Earlier this week, Anthony Breznican of Entertainment Weekly revealed on Twitter that there’d be no new trailer or footage from The Force Awakens shown at Disney’s upcoming D23 convention. This wasn’t much of a surprise, since director J.J. Abrams revealed prior to San Diego Comic Con that the next trailer wouldn’t be released until the fall.

Today, however, EW released a slew of articles and photos from the upcoming issue, featuring interviews with J.J. Abrams and Lawrence Kasdan, information about character names, and a badass cover of Kylo Ren. Club Jade has an excellent roundup on what we’ve learned so far.  Here’s some of my highlights:

  • Kylo Ren is not the character’s given name. He comes upon it after joining a group known as the Knights of Ren. Also, his broadsaber is a weapon of his own creation. Could he be the Sith fanboy we’ve all been dreaming of?
  • Kathleen Kennedy persuaded Abrams to direct the film by asking him a simple question: “Who is Luke Skywalker?” While Abrams and Kasdan don’t reveal any new information about Luke’s role in the film, or even what he’s been doing up until that point in the timeline, it’s clear that he’s still a major influence in the Galaxy Far, Far Away.

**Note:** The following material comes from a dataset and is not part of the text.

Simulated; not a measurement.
{"material": "amorphous Sc₀.₉Nd₀.₁O₁.₂₉N₀.₁₄ on GaN", "family": "amorphous insulators on GaN and silicon carbide", "design": {"channel": "GaN", "host": "Sc", "guest": "Nd", "share": 0.1, "nitrogen": 0.1}, "what": "one periodic stack of amorphous Sc₀.₉Nd₀.₁O₁.₂₉N₀.₁₄ and GaN(0001), with two interfaces", "formula": "Ga120Nd5Sc43H18N128O69", "method": "Quenched from the melt with the learned potential PET-MAD, and partly relaxed in r²SCAN (our DFT code) with the channel's inner planes held. The barriers use this stack's line-up, HSE06 edges for the channel, and dielectric-dependent PBE0 edges for the vibrating glass. The channel is two mirrored halves, whose backs are capped with hydrogen and face each other across a gap.", "check_against_measurements": {"summary": "Barriers for holes were compared with 18 photoemission values from three groups, mostly of simple oxides on GaN. A change of insulator within one group's values was 0.63 eV off, against 1.03 eV for predicting no change, but among the metal oxides alone it was hardly better than predicting no change. Barriers for electrons failed the same check (1.6 eV off, no better than no change), and oxynitrides, the interface's own dipole and the other properties are unchecked.", "properties": {"barrier for holes": {"bar": "missed, with an error in a change of 0.63 eV, where 0.5 was allowed and predicting no change gives 1.03", "least_change_taken_as_resolved": "0.65 eV"}}, "failed": {"barrier for electrons": "an error in a change of 1.63 eV, against a bar of 0.50 and 1.60 for predicting no change"}}, "known_limit": "Against 12 measured cases on GaN and SiC, ten of this method's conduction edges were within about 0.8 eV, as often high as low. MgO's was about 3 eV too low, and that of an oxide of Al and Ti 1.5 eV too high. So a change in the barrier for electrons between insulators was no better than predicting none. Where our DFT code holds a lanthanide's 4f shell in the core, it uses pslibrary's PAW files with an added f projector. That projector was set by agreement with VASP, so a repeat in VASP isn't wholly independent.", "caveats": ["The learned potential treated Nd as La. DFT has Nd with its 4f shell in the core, so the edges leave out any 4f levels.", "By our own rule, a cell is partly crystallised if its cations' strongest Bragg peak is over half a perfect crystal's. Glassy ones have 0.15 to 0.4 of it, and some lie between.", "The hybrid's gaps of these glasses can miss those of real films by about 2 eV either way. Silica's is 9.9 eV against a measured 8.9 (Afanas'ev and Stesmans, 2000), and MgO's barriers on GaN are 2.3 eV for holes and 0.1 for electrons, against a measured 1.2 and 2.8 (Supardan and colleagues, 2019)."], "quench_ps": 13.8, "partly_crystallised": false, "strongest_bragg_peak_of_the_cations": 0.397, "barriers_ev": {"electrons": 1.847, "holes": -0.25}, "r2scan_gap_at_one_k_point_ev": 0.209, "largest_force_left_ev_angstrom": 0.41, "structure_from_learned_potential": {"lattice_angstrom": [[9.567, 5.524, 0.0], [-9.567, 5.524, 0.0], [0.0, 0.0, 47.17]], "sites_fractional": [["Ga", 0.9984, 0.4974, 0.5933], ["Ga", 0.164, 0.8311, 0.5953], ["Ga", 0.9985, 0.9967, 0.5952], ["Ga", 0.1648, 0.3302, 0.593], ["Ga", 0.3326, 0.6652, 0.5935], ["Ga", 0.3325, 0.1648, 0.5932], ["Ga", 0.5003, 0.499, 0.5936], ["Ga", 0.6661, 0.8325, 0.594], ["Ga", 0.498, 0.9972, 0.5932], ["Ga", 0.6656, 0.3329, 0.5932], ["Ga", 0.8337, 0.6667, 0.5954], ["Ga", 0.8328, 0.1646, 0.5935], ["N", 0.1654, 0.6656, 0.5812], ["N", 0.3309, 0.9967, 0.5811], ["N", 0.1643, 0.1629, 0.581], ["N", 0.3327, 0.498, 0.5809], ["N", 0.4998, 0.8317, 0.5808], ["N", 0.4989, 0.3321, 0.5807], ["N", 0.6672, 0.6662, 0.5814], ["N", 0.8333, 0.9979, 0.5812], ["N", 0.6654, 0.1652, 0.581], ["N", 0.8326, 0.5001, 0.5811], ["N", 0.9991, 0.8318, 0.5817], ["N", 0.9986, 0.3313, 0.5806], ["Ga", 0.1666, 0.667, 0.5395], ["Ga", 0.3326, 0.9992, 0.5394], ["Ga", 0.166, 0.1657, 0.5394], ["Ga", 0.3335, 0.4998, 0.5393], ["Ga", 0.5002, 0.8331, 0.5392], ["Ga", 0.4998, 0.3332, 0.5391], ["Ga", 0.6672, 0.6667, 0.5396], ["Ga", 0.8337, 0.9997, 0.5395], ["Ga", 0.6667, 0.1665, 0.5393], ["Ga", 0.8333, 0.5005, 0.5395], ["Ga", 1.0, 0.8332, 0.5399], ["Ga", 0.9998, 0.3332, 0.5391], ["N", 0.0, 0.5, 0.5262], ["N", 0.1667, 0.8333, 0.5262], ["N", 0.0, 0.0, 0.5262], ["N", 0.1667, 0.3333, 0.5262], ["N", 0.3333, 0.6667, 0.5262], ["N", 0.3333, 0.1667, 0.5262], ["N", 0.5, 0.5, 0.5262], ["N", 0.6667, 0.8333, 0.5262], ["N", 0.5, 0.0, 0.5262], ["N", 0.6667, 0.3333, 0.5262], ["N", 0.8333, 0.6667, 0.5262], ["N", 0.8333, 0.1667, 0.5262], ["Ga", 0.0, 0.5, 0.4847], ["Ga", 0.1667, 0.8333, 0.4847], ["Ga", 0.0, 0.0, 0.4847], ["Ga", 0.1667, 0.3333, 0.4847], ["Ga", 0.3333, 0.6667, 0.4847], ["Ga", 0.3333, 0.1667, 0.4847], ["Ga", 0.5, 0.5, 0.4847], ["Ga", 0.6667, 0.8333, 0.4847], ["Ga", 0.5, 0.0, 0.4847], ["Ga", 0.6667, 0.3333, 0.4847], ["Ga", 0.8333, 0.6667, 0.4847], ["Ga", 0.8333, 0.1667, 0.4847], ["N", 0.1667, 0.6667, 0.4711], ["N", 0.3333, 1.0, 0.4711], ["N", 0.1667, 0.1667, 0.4711], ["N", 0.3333, 0.5, 0.4711], ["N", 0.5, 0.8333, 0.4711], ["N", 0.5, 0.3333, 0.4711], ["N", 0.6667, 0.6667, 0.4711], ["N", 0.8333, 1.0, 0.4711], ["N", 0.6667, 0.1667, 0.4711], ["N", 0.8333, 0.5, 0.4711], ["N", 0.0, 0.8333, 0.4711], ["N", 1.0, 0.3333, 0.4711], ["Ga", 0.1667, 0.6667, 0.4296], ["Ga", 0.3333, 1.0, 0.4296], ["Ga", 0.1667, 0.1667, 0.4296], ["Ga", 0.3333, 0.5, 0.4296], ["Ga", 0.5, 0.8333, 0.4296], ["Ga", 0.5, 0.3333, 0.4296], ["Ga", 0.6667, 0.6667, 0.4296], ["Ga", 0.8333, 1.0, 0.4296], ["Ga", 0.6667, 0.1667, 0.4296], ["Ga", 0.8333, 0.5, 0.4296], ["Ga", 0.0, 0.8333, 0.4296], ["Ga", 1.0, 0.3333, 0.4296], ["N", 0.0, 0.5, 0.4161], ["N", 0.1667, 0.8333, 0.4161], ["N", 0.0, 0.0, 0.4161], ["N",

  • Rey rescues BB-8 from a soccer ball style net, held by an alien named Teedo and his luggabeast. How does Teedo come upon BB-8? And does Rey have a history with the droid before rescuing him? That’s still unclear.
  • Yes, there’s a reason the surnames of Finn and Rey are still a mystery.
  • There’s a photo of John Boyega in stormtrooper armor next to the crashed TIE fighter, that can be seen in the Behind the Scenes reel from Comic Con. Odds are he’s the one flying that thing, perhaps out of the hangar that we see in the second teaser. “Fly, yes. Land, no!”